Task objective
The data is to be set down once more, exactly as it reads.

Given data
<<<<

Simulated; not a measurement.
{"formula": "Ce(IO3)4", "space_group": "P4_2/n", "property": "electronic permittivity and Born charges", "method": {"name": "HSE06 perturbation theory, with the ions held, on the structure from r²SCAN+rVV10", "program": "dft", "known_error": "In our tests of HSE06 on 19 crystals without moments, the electronic permittivity was typically 2% from the measured one, and at worst 35% too low."}, "notes": ["The indices and the reflectance, at normal incidence, hold well below the gap and above the vibrations, and the polarisability is by Clausius and Mossotti's relation. A single permittivity is a mean over directions, and the single index and the reflectance follow from the mean electronic permittivity. The principal indices are listed lowest first, and the birefringence is their spread.", "Tensors have x along a and y in the plane of a and b, and a Born tensor is that of the atom at its site's listed position, with a row for each direction of the field. An element's sites are numbered in the structure's order.", "The structure's stability wasn't tested in HSE06.", "The values leave out spin–orbit coupling.", "The remaining notes are on the crystal's structure and ground state.", "The gap in r²SCAN+rVV10 is typically 20 to 30% too narrow, by our tests.", "With spin–orbit coupling a gap in r²SCAN+rVV10 is usually too narrow, so it needn't be nearer the real one than the gap without."], "caution": "The crystal's structure or ground state is in some doubt; see the notes after the results.", "values": {"electronic_permittivity": 4.21, "refractive_index": 2.05, "principal_refractive_indices": [2.008, 2.008, 2.137], "birefringence": 0.129, "reflectance_below_the_gap": 0.119, "electronic_polarisability_Å3_per_formula_unit": 31.4, "electronic_permittivity_tensor": [[4.03, 0, 0], [0, 4.03, 0], [0, 0, 4.57]], "born_charges_e": [{"site": "Ce", "mean": 6.42, "tensor": [[5.55, -1.05, 0], [1.05, 5.55, 0], [0, 0, 8.16]]}, {"site": "I", "mean": 4.11, "tensor": [[5.09, 0.03, -0.13], [-0.56, 2.97, -0.62], [-0.23, -0.3, 4.28]]}, {"site": "O1", "mean": -1.91, "tensor": [[-2.33, -0.06, -0.88], [0.18, -1.08, 0.25], [-1.28, -0.21, -2.32]]}, {"site": "O2", "mean": -2.09, "tensor": [[-2.44, -0.59, 1.05], [-0.24, -1.38, -0.26], [1.52, 0.23, -2.45]]}, {"site": "O3", "mean": -1.72, "tensor": [[-1.49, -0.53, 0.26], [-1.04, -2.11, 0.37], [0.26, 0.23, -1.55]]}]}, "structure": {"origin_choice": 2, "cell": {"a": 9.792, "c": 5.312}, "sites": [["Ce", "2a", 0.25, 0.25, 0.25], ["I", "8g", 0.0287, 0.7483, 0.2159], ["O", "8g", 0.055, 0.3357, 0.0486], ["O", "8g", 0.0926, 0.3255, 0.557], ["O", "8g", 0.1262, 0.8357, 0.7529]], "relaxed_in": "r²SCAN+rVV10", "starting_structure": "a measured one from the Crystallography Open Database"}, "ground_state": {"method": "r²SCAN+rVV10", "program": "dft", "energy_above_hull_meV_per_atom": 0, "magnetic_order": "none"}, "notes_on_the_results": {"notes": ["The remaining notes are on the crystal's structure and ground state.", "The ground state's band edges weren't searched for again with spin–orbit coupling, so its gap with that may be too wide."]}, "run_times": {"this_property": ["HSE06 single point (34 atoms, 8 k-points): 2.0 min on 16 vCPUs (Intel Xeon).", "HSE06 DFPT permittivity and Born charges with their ground state (34 atoms, 8 k-points): 9.3 min on 32 vCPUs (Intel Xeon).", "Together these used 5.5 vCPU-hours."]}}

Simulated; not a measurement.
{"formula": "ZrTa2Ir9", "space_group": "P4/mmm", "property": "Bader charges", "method": {"name": "r²SCAN, with Bader's analysis of the density", "program": "our DFT code", "known_error": "In our tests on over 100 crystals, our DFT code's and VASP's mean charges of an element differed by 0.01 e in the median, and by about 0.3 e at most, in perchlorates, where our DFT code's match a calculation with all the electrons."}, "notes": ["Sites are numbered by element in the order of the structure's list, and are given only where an element's atoms differ by 0.05 e or more.", "A Bader charge is not an oxidation state: in a salt it's usually smaller, and in an alloy it also counts how the atoms share the space.", "Our own script averages the atoms' charges, and gives any maximum of the density on a bond between two like atoms of a non-metal or metalloid to those atoms.", "Electrons between the atoms, as in an electride, count as an atom's unless the density has a maximum there.", "The values leave out spin–orbit coupling."], "values": {"mean_charges_e": {"Zr": 1.86, "Ta": 1.8, "Ir": -0.61}, "charges_of_unlike_sites_e": {"Ir1": -0.68, "Ir2": -0.59, "Ir3": -0.57, "Ir4": -0.62}, "mean_basin_volumes_Å3": {"Zr": 10.9, "Ta": 11.1, "Ir": 16.4}}, "structure": {"cell": {"a": 3.916, "c": 11.759}, "sites": [["Zr", "1a", 0, 0, 0], ["Ta", "2g", 0, 0, 0.3329], ["Ir", "1c", 0.5, 0.5, 0], ["Ir", "2e", 0, 0.5, 0.5], ["Ir", "2h", 0.5, 0.5, 0.3356], ["Ir", "4i", 0, 0.5, 0.1725]], "relaxed_in": "r²SCAN", "starting_structure": "a guess, made by putting other elements into another crystal's structure, and relaxing or resizing it with learned potentials"}, "ground_state": {"method": "r²SCAN", "program": "our DFT code", "energy_above_hull_meV_per_atom": 0, "magnetic_order": "none"}, "run_times": {"this_property": ["Our DFT code, r²SCAN single point with Bader charges (12 atoms, 486 k-points): 32 s on 4 vCPUs (AMD EPYC)."]}}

>>>>

Solution to the exercise
Simulated; not a measurement.
{"formula": "Ce(IO3)4", "space_group": "P4_2/n", "property": "electronic permittivity and Born charges", "method": {"name": "HSE06 perturbation theory, with the ions held, on the structure from r²SCAN+rVV10", "program": "dft", "known_error": "In our tests of HSE06 on 19 crystals without moments, the electronic permittivity was typically 2% from the measured one, and at worst 35% too low."}, "notes": ["The indices and the reflectance, at normal incidence, hold well below the gap and above the vibrations, and the polarisability is by Clausius and Mossotti's relation. A single permittivity is a mean over directions, and the single index and the reflectance follow from the mean electronic permittivity. The principal indices are listed lowest first, and the birefringence is their spread.", "Tensors have x along a and y in the plane of a and b, and a Born tensor is that of the atom at its site's listed position, with a row for each direction of the field. An element's sites are numbered in the structure's order.", "The structure's stability wasn't tested in HSE06.", "The values leave out spin–orbit coupling.", "The remaining notes are on the crystal's structure and ground state.", "The gap in r²SCAN+rVV10 is typically 20 to 30% too narrow, by our tests.", "With spin–orbit coupling a gap in r²SCAN+rVV10 is usually too narrow, so it needn't be nearer the real one than the gap without."], "caution": "The crystal's structure or ground state is in some doubt; see the notes after the results.", "values": {"electronic_permittivity": 4.21, "refractive_index": 2.05, "principal_refractive_indices": [2.008, 2.008, 2.137], "birefringence": 0.129, "reflectance_below_the_gap": 0.119, "electronic_polarisability_Å3_per_formula_unit": 31.4, "electronic_permittivity_tensor": [[4.03, 0, 0], [0, 4.03, 0], [0, 0, 4.57]], "born_charges_e": [{"site": "Ce", "mean": 6.42, "tensor": [[5.55, -1.05, 0], [1.05, 5.55, 0], [0, 0, 8.16]]}, {"site": "I", "mean": 4.11, "tensor": [[5.09, 0.03, -0.13], [-0.56, 2.97, -0.62], [-0.23, -0.3, 4.28]]}, {"site": "O1", "mean": -1.91, "tensor": [[-2.33, -0.06, -0.88], [0.18, -1.08, 0.25], [-1.28, -0.21, -2.32]]}, {"site": "O2", "mean": -2.09, "tensor": [[-2.44, -0.59, 1.05], [-0.24, -1.38, -0.26], [1.52, 0.23, -2.45]]}, {"site": "O3", "mean": -1.72, "tensor": [[-1.49, -0.53, 0.26], [-1.04, -2.11, 0.37], [0.26, 0.23, -1.55]]}]}, "structure": {"origin_choice": 2, "cell": {"a": 9.792, "c": 5.312}, "sites": [["Ce", "2a", 0.25, 0.25, 0.25], ["I", "8g", 0.0287, 0.7483, 0.2159], ["O", "8g", 0.055, 0.3357, 0.0486], ["O", "8g", 0.0926, 0.3255, 0.557], ["O", "8g", 0.1262, 0.8357, 0.7529]], "relaxed_in": "r²SCAN+rVV10", "starting_structure": "a measured one from the Crystallography Open Database"}, "ground_state": {"method": "r²SCAN+rVV10", "program": "dft", "energy_above_hull_meV_per_atom": 0, "magnetic_order": "none"}, "notes_on_the_results": {"notes": ["The remaining notes are on the crystal's structure and ground state.", "The ground state's band edges weren't searched for again with spin–orbit coupling, so its gap with that may be too wide."]}, "run_times": {"this_property": ["HSE06 single point (34 atoms, 8 k-points): 2.0 min on 16 vCPUs (Intel Xeon).", "HSE06 DFPT permittivity and Born charges with their ground state (34 atoms, 8 k-points): 9.3 min on 32 vCPUs (Intel Xeon).", "Together these used 5.5 vCPU-hours."]}}

Simulated; not a measurement.
{"formula": "ZrTa2Ir9", "space_group": "P4/mmm", "property": "Bader charges", "method": {"name": "r²SCAN, with Bader's analysis of the density", "program": "our DFT code", "known_error": "In our tests on over 100 crystals, our DFT code's and VASP's mean charges of an element differed by 0.01 e in the median, and by about 0.3 e at most, in perchlorates, where our DFT code's match a calculation with all the electrons."}, "notes": ["Sites are numbered by element in the order of the structure's list, and are given only where an element's atoms differ by 0.05 e or more.", "A Bader charge is not an oxidation state: in a salt it's usually smaller, and in an alloy it also counts how the atoms share the space.", "Our own script averages the atoms' charges, and gives any maximum of the density on a bond between two like atoms of a non-metal or metalloid to those atoms.", "Electrons between the atoms, as in an electride, count as an atom's unless the density has a maximum there.", "The values leave out spin–orbit coupling."], "values": {"mean_charges_e": {"Zr": 1.86, "Ta": 1.8, "Ir": -0.61}, "charges_of_unlike_sites_e": {"Ir1": -0.68, "Ir2": -0.59, "Ir3": -0.57, "Ir4": -0.62}, "mean_basin_volumes_Å3": {"Zr": 10.9, "Ta": 11.1, "Ir": 16.4}}, "structure": {"cell": {"a": 3.916, "c": 11.759}, "sites": [["Zr", "1a", 0, 0, 0], ["Ta", "2g", 0, 0, 0.3329], ["Ir", "1c", 0.5, 0.5, 0], ["Ir", "2e", 0, 0.5, 0.5], ["Ir", "2h", 0.5, 0.5, 0.3356], ["Ir", "4i", 0, 0.5, 0.1725]], "relaxed_in": "r²SCAN", "starting_structure": "a guess, made by putting other elements into another crystal's structure, and relaxing or resizing it with learned potentials"}, "ground_state": {"method": "r²SCAN", "program": "our DFT code", "energy_above_hull_meV_per_atom": 0, "magnetic_order": "none"}, "run_times": {"this_property": ["Our DFT code, r²SCAN single point with Bader charges (12 atoms, 486 k-points): 32 s on 4 vCPUs (AMD EPYC)."]}}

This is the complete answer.